Books: Pynchon vs. the Toaster
Correction Appended November 14, 2006
Ordinary novelists have readers. Thomas Pynchon has decoders. Anyone who has ventured into the manic densities of Gravity's Rainbow or Mason & Dixon knows the drill. You comb through his superabundance of historical data and scientific arcana. You adjust your nerve endings to operate at his mad frequencies. Day after day you resume the steep ascent of his achievement and just hope to make camp before nightfall.
In the late 1960s I encountered Pynchon's first novel, V. Duly enchanted, I swore that eventually I would decipher every one of his enigmas. That Pynchon himself was one of them, that he never gave interviews or permitted his photograph to be published, only made him more irresistible. To this day his only public "appearances" have been two guest spots on The Simpsons. Both times he was wearing a bag over his head.

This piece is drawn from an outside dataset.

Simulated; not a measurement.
{"formula": "AlPO4", "space_group": "C2", "property": "elastic stiffness", "method": {"name": "r²SCAN, from the stresses under strains of about 1% with the atoms relaxed, at 0 K", "program": "dft", "known_error": "In our tests of r²SCAN on semiconductors and insulators without moments, the bulk modulus was typically 6% from the measured one (167 crystals), and the shear modulus 4%, mostly too high (57)."}, "notes": ["The constants are the independent ones, in Voigt's notation, with x along a and y in the plane of a and b.", "The first three moduli are a polycrystal's, as Hill's means of Reuss's and Voigt's bounds, and they give the sound speeds and the Debye temperature. The hydrostatic bulk modulus is a single crystal's, in the limit of zero pressure. The minimum conductivity is Cahill's estimate of what vibrations alone would carry in the same solid fully disordered, at high temperature, and isn't the crystal's.", "An elastically stable crystal can still have unstable vibrations.", "The remaining notes are on the crystal's structure and ground state.", "A real form can lie above another if it is made at high pressure or temperature. DFT can also misrank two forms, as r²SCAN puts rutile above anatase, and hcp Co above bcc.", "The gap in r²SCAN is typically 20 to 30% too narrow, by our tests."], "caution": "Some of these results are doubtful; see the notes after them.", "values": {"bulk_modulus_GPa": 11.3, "shear_modulus_GPa": 17.1, "young_modulus_GPa": 34.1, "poisson_ratio": 0.0, "elastically_stable": true, "elastic_constants_GPa": {"C11": 20.0, "C12": 5.7, "C13": 4.5, "C22": 45.5, "C23": -5.6, "C33": 32.3, "C44": 10.2, "C55": 35.7, "C66": 24.4, "C15": -10.5, "C25": 5.8, "C35": -4.8, "C46": 0.6}, "density_g_per_cm3": 2.09, "hydrostatic_bulk_modulus_GPa": 10.7, "bulk_modulus_bounds_GPa": [10.7, 11.9], "shear_modulus_bounds_GPa": [13.9, 20.3], "universal_anisotropy_index": 2.4, "bulk_over_shear_modulus": 0.66, "young_moduli_along_x_y_z_GPa": [15.2, 40.1, 30.2], "linear_compressibilities_along_x_y_z_per_TPa": [45.8, 18.1, 29.9], "longitudinal_sound_speed_km_per_s": 4.04, "transverse_sound_speed_km_per_s": 2.86, "mean_sound_speed_km_per_s": 3.1, "debye_temperature_K": 365, "minimum_lattice_thermal_conductivity_W_per_m_K": 0.85}, "measured": ["Measured on AlPO4 (α-quartz type, P3121): Debye temperature 492.5 K (298 K, from elastic constants, ultrasonic pulse).", "Measured on AlPO4 (α-quartz type, P3121): Poisson's ratio 0.09 (298 K, Hill average from single-crystal constants, ultrasonic pulse).", "Measured on AlPO4 (berlinite, P3121): bulk modulus 29.3 GPa (single crystal, 298 K, adiabatic).", "Measured on AlPO4 (α-quartz type, P3121): bulk modulus 29.3 GPa (298 K, adiabatic, Hill average from single-crystal constants, ultrasonic pulse).", "Measured on AlPO4 (phase not stated): bulk modulus 36 GPa.", "Measured on AlPO4 (berlinite (α-quartz type), P3121): density 2.618 g/cm³ (298 K, X-ray diffraction).", "Measured on AlPO4 (trigonal, P3121): density 2.56 g/cm³ (single crystal, 298 K).", "Measured on AlPO4 (phase not stated): density 2618 kg/m³, or 2.618 g/cm³ (single crystal).", "Measured on AlPO4 (α-quartz type, P3121): longitudinal speed of sound 5.29 km/s (298 K, Hill average from single-crystal constants, ultrasonic pulse).", "Measured on AlPO4 (berlinite, P3121): shear modulus 33 GPa (single crystal, 298 K, isotropic average).", "Measured on AlPO4 (berlinite, P3121): shear modulus 33 GPa (298 K, isotropic average, constant electric field).", "Measured on AlPO4 (α-quartz type, P3121): transverse speed of sound 3.55 km/s (298 K, Hill average from single-crystal constants, ultrasonic pulse)."], "structure": {"cell": {"a": 16.654, "b": 5.137, "c": 13.597, "beta": 91.37}, "sites": [["Al", "4c", 0.0494, 0, 0.2313], ["Al", "4c", 0.1481, 0.6058, 0.5367], ["Al", "4c", 0.168, 0.4881, 0.9146], ["P", "4c", 0.054, 0.4998, 0.7307], ["P", "4c", 0.1458, 0.9886, 0.0388], ["P", "4c", 0.165, 0.1054, 0.4127], ["O", "4c", 0.014, 0.6831, 0.2419], ["O", "4c", 0.0262, 0.2185, 0.7412], ["O", "4c", 0.0769, 0.5488, 0.6245], ["O", "4c", 0.0806, 0.0503, 0.1117], ["O", "4c", 0.1321, 0.9152, 0.4884], ["O", "4c", 0.1274, 0.5463, 0.7981], ["O", "4c", 0.1335, 0.7125, 0.9997], ["O", "4c", 0.1315, 0.0431, 0.3105], ["O", "4c", 0.1398, 0.1786, 0.9524], ["O", "4c", 0.1401, 0.3811, 0.441], ["O", "4c", 0.2281, 0.013, 0.0907], ["O", "4c", 0.2437, 0.5829, 0.5902]], "relaxed_in": "r²SCAN", "starting_structure": "a calculated one from the Materials Project"}, "ground_state": {"method": "r²SCAN", "program": "dft", "energy_above_hull_meV_per_atom": 14, "magnetic_order": "none"}, "notes_on_the_results": {"notes": ["The crystal is so anisotropic that its polycrystal's shear modulus, and what follows from that, is only a rough guide.", "The remaining notes are on the crystal's structure and ground state.", "The crystal lies 14 meV per atom above another structure of this formula, a measured one (COD 9010367) in space group P3_121."]}, "run_times": {"this_property": ["r²SCAN relaxation in a fixed cell for the elastic constants, 9 runs (36 atoms, 40 k-points): from 16 s (2 steps) to 2.4 min (10 steps) on 16 vCPUs, summing to 11 min."]}}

Nearly four decades and many rereadings later, I know better than to suppose that anyone fully penetrates Pynchon's intentions, not in V., not in his short masterpiece The Crying of Lot 49 and certainly not in his mammoth new book, Against the Day (Penguin Press; 1,085 pages). Of course this makes me not just a Pynchon reader but practically a Pynchon character, another of his comically put-upon quest figures who journey into mysteries that engulf them. Even that is part of Pynchon's grand scheme, which is to make the experience of reading his work a demonstration of his most forceful intuition, or one of them: that history is a monstrously deceptive puzzle and the world is a shower of clues, most of them false.

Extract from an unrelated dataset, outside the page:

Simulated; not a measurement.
{"formula": "CaRuO3", "space_group": "R-3", "property": "magnetic ground state among collinear orders", "method": {"name": "r²SCAN", "program": "dft", "known_error": "On insulators without a U in our tests, it told rightly whether a magnet has a net moment or is an antiferromagnet in 124 of 135, missed measured ordered moments by 0.4 μB on average, and gave an order to 9 of 22 that really have none. Its competing phases and elements may have used any of our builds. Put on one zero, their energies agreed within 0.13 meV per atom in nine of ten, but about one magnetic run in fifty ended in another state."}, "notes": ["The moments are spins alone, and a site's is that within a sphere whose radius is about 0.4 of its atom's shortest bond. That holds only a third to three quarters of a 4d or 5d ion's spin."], "caution": "Some of these results are doubtful; see the notes after them.", "structure": {"cell": {"a": 5.417, "c": 14.753}, "sites": [["Ca", "6c", 0, 0, 0.1364], ["Ru", "6c", 0, 0, 0.3383], ["O", "18f", 0.013, 0.3907, 0.9262]], "relaxed_in": "r²SCAN", "starting_structure": "a calculated one from the Open Quantum Materials Database"}, "values": {"magnetic_order": "antiferromagnetic", "kind_of_order_is_decided_in_this_method": false, "net_moment_μB_per_formula_unit": 0.0, "site_moments_μB": {"Ru": [1.08, -1.08]}, "list_of_orders": [{"order": "the ground state's order (spins opposed in all of the Ru–Ru pairs at 3.12 Å and all at 4.79 Å)", "energy_meV_per_magnetic_atom": -58}, {"order": "spins opposed in all of the Ru–Ru pairs at 3.12 Å and none at 4.79 Å", "energy_meV_per_magnetic_atom": -57}, {"order": "spins opposed in 2/3 of the Ru–Ru pairs at 3.12 Å and none at 4.79 Å", "energy_meV_per_magnetic_atom": -23}, {"order": "spins opposed in 2/3 of the Ru–Ru pairs at 3.12 Å and all at 4.79 Å", "energy_meV_per_magnetic_atom": -23}, {"order": "parallel spins", "energy_meV_per_magnetic_atom": 0}]}, "ground_state": {"method": "r²SCAN", "program": "dft", "energy_above_hull_meV_per_atom": 89}, "notes_on_the_results": {"notes": ["By their coarse meshes of k-points, the list's energies can be several meV off.", "The crystal lies 89 meV per atom above another structure of this formula, a measured one (COD 1533864) in space group Pnma.", "The magnetic order is undecided, since the states that were compared may fill their orbitals differently. The values are for the one that ends lowest. Spins are opposed in all of the Ru–Ru pairs at 3.13 Å. The spins form alternating (101) layers, 1.4 to 3.0 Å apart.", "This is the lowest state found from 13 collinear starts. The list's distances and energies, per Ru, are from rougher runs with fewer k-points, on the structure relaxed from parallel spins. With the two compared states relaxed and with the full k-points, this state lies 75 meV per Ru below parallel spins. The list leaves out further states, from −3.2 up. In the list, the state at 0 is a metal.", "The starting structure's symmetry leaves electrons in a partly filled degenerate level, which this order's lower symmetry splits. Parallel spins weren't found with it split alike, so the difference between the two isn't a coupling of spins alone.", "Without a U, the gap in r²SCAN of a compound with moments on an open d shell can be several times too narrow.", "The ground state leaves out spin–orbit coupling, which is strong on Ru, and can change or remove the moments, and with them the order and any gap."]}}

At 3 lbs. 6 oz., Against the Day weighs just 3 oz. less than my toaster. But my toaster doesn't offer the tantalizing music of Pynchon's voice, with its shifts from comic shtick to heartbroken threnody, its mordant Faulkneresque interludes, its gusts of lyric melancholy blown in by way of F. Scott Fitzgerald, its ecstatic perorations from Jack Kerouac. And my toaster will never lay before me a vision of a world in which technology is stripping away all the ancient, vital magic while shepherding mankind to the brink of destruction. On the other hand, my toaster makes toast, and nothing quite so graspable ever pops out of this predictably bewitching, predictably bewildering book.